Charge Breeding and Production of Multiply Charged Ions in EBIS and ECRIS
Doktorsavhandling, 2001
The REXEBIS is an Electron Beam Ion Source (EBIS) developed for charge breeding of the exotic and sometimes short-lived isotopes that are produced at ISOLDE for the REX-ISOLDE post accelerator. Bunches of singly charged radioactive ions are injected into the EBIS and charge bred to a charge-to-mass ratio of approximately ¼, and thereafter extracted and injected into a short 3-stage LINAC for acceleration to a few MeV/u. This novel concept, employing a Penning trap to bunch and cool the ions from an on-line mass separator in combination with a charge breeding EBIS, should result in an efficient and compact system. The REXEBIS is based on a 0.5 A electron beam produced in the fringe field of a magnetic solenoid, and compressed to a current density of >200 A/cm2. The 2 T magnetic field is provided by a warm-bore superconducting solenoid, thus giving easy accessibility but no cryogenic pumping. The EBIS is switched between 60 kV (ion injection) and ~20 kV (ion extraction). This thesis presents the design and construction of the REXEBIS, together with initial commissioning results.
A complete ion injection, breeding and extraction cycle for an EBIS has been simulated to certify high injection and extraction efficiencies. The entire EBIS was modelled using an ion-tracing program, SIMION 3D. Acceptance and emittance phase-spaces were determined for different source settings and ions types. Beam optics parameters such as: lens positions and voltages; accepted beam tilt and displacement tolerances at the focal points were settled. These simulations verified an analytically derived acceptance formula. General conclusions on acceptance, emittance and energy spread of an EBIS were drawn. The correlation between the two transverse emittance phase-spaces was shown to be small.
Various experiments have been performed at an Electron Cyclotron Resonance Ion Source (ECRIS) in order to improve the ion yield.

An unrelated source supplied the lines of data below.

{"formula": "a (10-13) grain boundary in Ru with C in hole 1", "xc": "PET-MAD (a learned potential)", "average segregation energy per defect [eV]": -0.98, "volume expansion per unit boundary area [Å]": 0.264}
{"formula": "co-doped Σ3(112) W grain boundary in a 3-fold cell, with interstice 1 occupied by F, interstice 3 by P and the tight-site W atom replaced by S", "xc": "r²SCAN", "average segregation energy per defect [eV]": -0.71, "volume expansion per unit boundary area [Å]": 0.983}
{"formula": "Σ11(113) boundary in Co with one N interstitial (site 1) per 2-fold supercell", "xc": "r²SCAN", "average segregation energy per defect [eV]": -0.66, "grain boundary energy (GBE) [J m-2]": 0.0400, "volume expansion per unit boundary area [Å]": 0.222, "resistance-area product [fΩ m²]": 0.667}
{"formula": "a Σ19(331) grain boundary in Cu, second form, with O in hole 2", "xc": "r²SCAN", "average segregation energy per defect [eV]": -0.94, "grain boundary energy (GBE) [J m-2]": 0.58, "volume expansion per unit boundary area [Å]": 0.599, "resistance-area product [fΩ m²]": 0.678}
{"formula": "Σ11(113) molybdenum grain boundary co-doped with oxygen and sulfur at interstitial positions 1 and 3 respectively and with the host atom removed from its largest-volume site", "xc": "r²SCAN", "average segregation energy per defect [eV]": -2.04, "volume expansion per unit boundary area [Å]": 1.70}
{"formula": "a Σ3(111) grain boundary in Mo with S in hole 1 and S in hole 3", "xc": "HSE06 (our DFT code, on a learned potential's structure, coarse mesh)", "average segregation energy per defect [eV]": -2.49}
{"formula": "Σ11(113) boundary in Cu with one C interstitial (site 1) per 3-fold supercell", "xc": "PET-MAD (a learned potential)", "average segregation energy per defect [eV]": -0.69, "volume expansion per unit boundary area [Å]": 0.216}
{"formula": "W Σ3(112) with substitutional P at the expanded GB site", "xc": "r2SCAN (our DFT code, on a learned potential's structure, mesh ang: 24)", "average segregation energy per defect [eV]": -0.96}
{"formula": "(11-24) grain boundary in Ru with interstitial O at site 2", "xc": "r2SCAN (VASP, on a learned potential's structure, cutoff ev: 450, mesh ang: 32, semicore: True)", "average segregation energy per defect [eV]": -1.36}
{"formula": "Σ11(113) grain boundary in Rh with substitutional P at the loose site", "xc": "LDA (VASP, on a learned potential's structure, grain ang: 15, mesh ang: 48, relaxed ang: 9)", "average segregation energy per defect [eV]": -0.76}
{"formula": "(10-12) grain boundary in Ru with interstitial S at site 2", "xc": "r²SCAN", "average segregation energy per defect [eV]": -1.74, "grain boundary energy (GBE) [J m-2]": -0.62, "volume expansion per unit boundary area [Å]": 0.768, "resistance-area product [fΩ m²]": 0.83}
{"formula": "Σ5(310) grain boundary in copper with oxygen occupying interstice 1 and sulfur replacing the host atom at the spacious site", "xc": "r2SCAN (our DFT code, on a learned potential's structure, mesh ang: 32)", "average segregation energy per defect [eV]": -1.25, "grain boundary energy (GBE) [J m-2]": -1.03}
{"formula": "Cu Σ5(100) twist boundary with V_Cu at the loose site", "xc": "PET-MAD (a learned potential)", "average segregation energy per defect [eV]": -0.714, "grain boundary energy (GBE) [J m-2]": 1.057, "volume expansion per unit boundary area [Å]": 0.429}
{"formula": "Σ11(113) rhodium grain boundary containing an interstitial hydrogen impurity at site 1", "xc": "LDA (Quantum ESPRESSO, on a learned potential's structure, mesh ang: 32)", "average segregation energy per defect [eV]": -0.21, "grain boundary energy (GBE) [J m-2]": 0.3}
{"formula": "(11-23) ruthenium grain boundary (form 2) with both the spacious and the compressed lattice site vacant", "xc": "PET-MAD (a learned potential)", "average segregation energy per defect [eV]": -1.09, "grain boundary energy (GBE) [J m-2]": 3.16, "volume expansion per unit boundary area [Å]": 0.640}
{"formula": "W Σ9(114) GB + Si_i (site 1) + C_i (site 3)", "xc": "r2SCAN (VASP, on a learned potential's structure, cutoff ev: 450, mesh ang: 32, semicore: True)", "average segregation energy per defect [eV]": -1.58, "grain boundary energy (GBE) [J m-2]": 0.26}
{"formula": "Σ = 19 (331) grain boundary in Ir with P inserted into cavity 1", "xc": "r2SCAN (VASP, on a learned potential's structure, cutoff ev: 450, mesh ang: 32)", "average segregation energy per defect [eV]": -2.35, "grain boundary energy (GBE) [J m-2]": -0.89}
{"formula": "a Σ3 twist (110) grain boundary in Cu, second form, with S in hole 3 and its tight atom taken out", "xc": "r²SCAN", "average segregation energy per defect [eV]": -0.91, "grain boundary energy (GBE) [J m-2]": 0.46, "volume expansion per unit boundary area [Å]": 0.847, "resistance-area product [fΩ m²]": 0.609}
{"formula": "Σ13(320) CSL boundary in W whose spacious atomic site and crowded atomic site are both vacant", "xc": "r2SCAN (our DFT code, on a learned potential's structure, mesh ang: 32)", "average segregation energy per defect [eV]": -1.89, "grain boundary energy (GBE) [J m-2]": 3.977}
{"formula": "W Σ3(112) with substitutional Si at the expanded GB site", "xc": "r2SCAN (our DFT code, on a learned potential's structure, mesh ang: 24, spin orbit: True)", "average segregation energy per defect [eV]": -0.32}
{"formula": "ruthenium (10-13) grain boundary interstitially co-doped with carbon (sites 1 and 3) and oxygen (site 2)", "xc": "r²SCAN", "average segregation energy per defect [eV]": -0.83, "grain boundary energy (GBE) [J m-2]": -0.99, "volume expansion per unit boundary area [Å]": 0.913, "resistance-area product [fΩ m²]": 1.028}
{"formula": "a Σ3(111) grain boundary in Ir with S for its roomy atom, in a 3-fold cell", "xc": "r²SCAN", "average segregation energy per defect [eV]": -0.42, "volume expansion per unit boundary area [Å]": 0.800}
{"formula": "Σ = 13 (320) CSL boundary in molybdenum (second configuration) containing an impurity atom of carbon in interstice 1", "xc": "r²SCAN", "average segregation energy per defect [eV]": -2.30, "volume expansion per unit boundary area [Å]": 0.378}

The source is operated in pulsed afterglow mode, and provides Pb27+ ions to the CERN Heavy Ion Facility on an operational basis. With the aim to reach higher beam intensities, the effect of a pulsed biased disk was investigated with different pulse structure and voltage settings. Various plasma electrode geometries were tested, including operating the source without a plasma electrode. The use of CF4 as mixing gas was explored, and high secondary electron emission materials were inserted inside the plasma chamber in an attempt to increase the cold electron density. No proof of absolute higher intensities was seen for any of these modifications. Nevertheless, the yield from a poorly tuned/low-performing source could readily be improved with bias voltage applied and the extracted pulse became less noisy. The fast response to the bias implies that increases/decreases are not due to ionisation processes.
Finally, a design proposal utilising an EBIS for the ion pre-injector for the Large Hadron Collider (LHC) is presented. The LHCEBIS would produce lead ions, as well as lighter ions, that are directly injected into and further accelerated in an RFQ/LINAC arrangement. The source would operate with a repetition rate of 0.8 Hz, and the extracted yield is estimated to 1.6·109 Pb54+ per pulse. Using fast extraction, the extraction time can be less than 10 µs, possibly allowing single-turn injection into the PS Booster.